You are viewing a plain text version of this content. The canonical link for it is here.
Posted to dev@mahout.apache.org by Andrew Palumbo <ap...@outlook.com> on 2015/04/08 19:21:09 UTC

mahout 0.10.0 example scripts

I ran through all the large example scripts using all options: 
cluster-reuters.sh, classify-20newsgroups.sh, classify-wikipedia.sh and 
cluster-synthetic.sh,   /examples/bin/run-rf.sh 1000 in  both 
MAHOUT_LOCAL=true and MAHOUT_LOCAL unset (cluster) modes.

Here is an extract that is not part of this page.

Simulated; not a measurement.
{"formula": "Ca2ZrSi4O12", "space_group": "P2_1/m", "property": "band gap", "method": {"name": "HSE06, without phonons or spin–orbit coupling, but for the values that name the coupling", "program": "dft"}, "notes": ["Coordinates of k are in the reciprocal axes of the conventional cell."], "structure": {"cell": {"a": 5.328, "b": 13.696, "c": 7.416, "beta": 109.05}, "sites": [["Ca", "2a", 0, 0, 0], ["Ca", "2e", 0.1673, 0.25, 0.3133], ["Zr", "2c", 0, 0, 0.5], ["Si", "4f", 0.4316, 0.6401, 0.8846], ["Si", "4f", 0.4338, 0.6381, 0.3199], ["O", "2e", 0.6302, 0.25, 0.6308], ["O", "2e", 0.6943, 0.25, 0.1919], ["O", "4f", 0.2091, 0.5667, 0.3437], ["O", "4f", 0.2149, 0.5635, 0.7586], ["O", "4f", 0.2654, 0.1193, 0.5448], ["O", "4f", 0.2743, 0.1327, 0.1202], ["O", "4f", 0.4023, 0.6267, 0.0952]], "relaxed_in": "r²SCAN", "starting_structure": "a calculated one from the Materials Project"}, "values": {"band_gap_eV": 6.74, "gap_type": "indirect", "valence_top_at": "zone-boundary point k = (0, 0, 0.5)", "conduction_bottom_at": "Γ", "least_direct_gap_eV": 6.95, "least_direct_gap_at": "Γ", "band_gap_with_spin_orbit_eV": 6.73}, "ground_state": {"method": "r²SCAN", "program": "dft", "energy_above_hull_meV_per_atom": 12, "band_gap_eV": 5.62, "magnetic_order": "none"}, "notes_on_the_results": {"notes": ["The gap with spin–orbit coupling is HSE06's, less the 0.01 eV that the coupling takes from the gap in r²SCAN on this structure."], "on_the_method": {"known_error": "In our tests on 19 crystals other than halides to which it gave over 6 eV, HSE06 missed the measured gap, mostly an edge of absorption, by 0.65 eV on average, and was usually too narrow."}}, "run_times": {"this_property": ["HSE06 single point with band energies (38 atoms, 12 k-points, bands at 2 k-points): 2.5 min on 16 vCPUs (AMD EPYC).", "r²SCAN+SOC single point with band energies (38 atoms, 20 k-points, with a search for the band edges over many further k-points): 17 min on 16 vCPUs (AMD EPYC).", "Together these used 5.1 vCPU-hours.", "Of these, the runs added for a study of the band edges with spin–orbit coupling (methods run: r²SCAN+SOC) used 4.5 vCPU-hours.", "A calculation may also rest on runs that weren't added for it."]}}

Also ran factorize-movielens-1M.sh (uses MAHOUT_LOCAL=true only) and 
spark-document-classifier.mscala (mahout-shell script)

Setup:
Hadoop 2.4.1 pseudo-cluster using default config from hadoop 
configuration page.
Spark-1.1.1-bin-hadoop2.4 binarys downloaded pre-compiled.
$MASTER env variable set pointng to spark master URL.


Current status is:

MAHOUT_LOCAL unset:
   cluster-reuters -> (2) needs more yarn heap memory (noted in script)
   classify-wikipedia -> (1) needs more yarn heap memory (noted in script)

MAHOUT_LOCAL=true:
   cluster-reuters -> (1) fails due to local vs cluster script issues - 
added to script: (runs from this example script in cluster mode only)
   classify-20Newsgroups -> (3),(4) exit gracefully with a message that 
'MAHOUT_LOCAL=true' can not be set. Similarly if $MASTER is not set.

If anyone has any problems running cluster-reuters.sh (this happens 
sometimes eg. if the download doesn't complete), you should just need to 
delete your /tmp/mahout-work-$user directory and run again.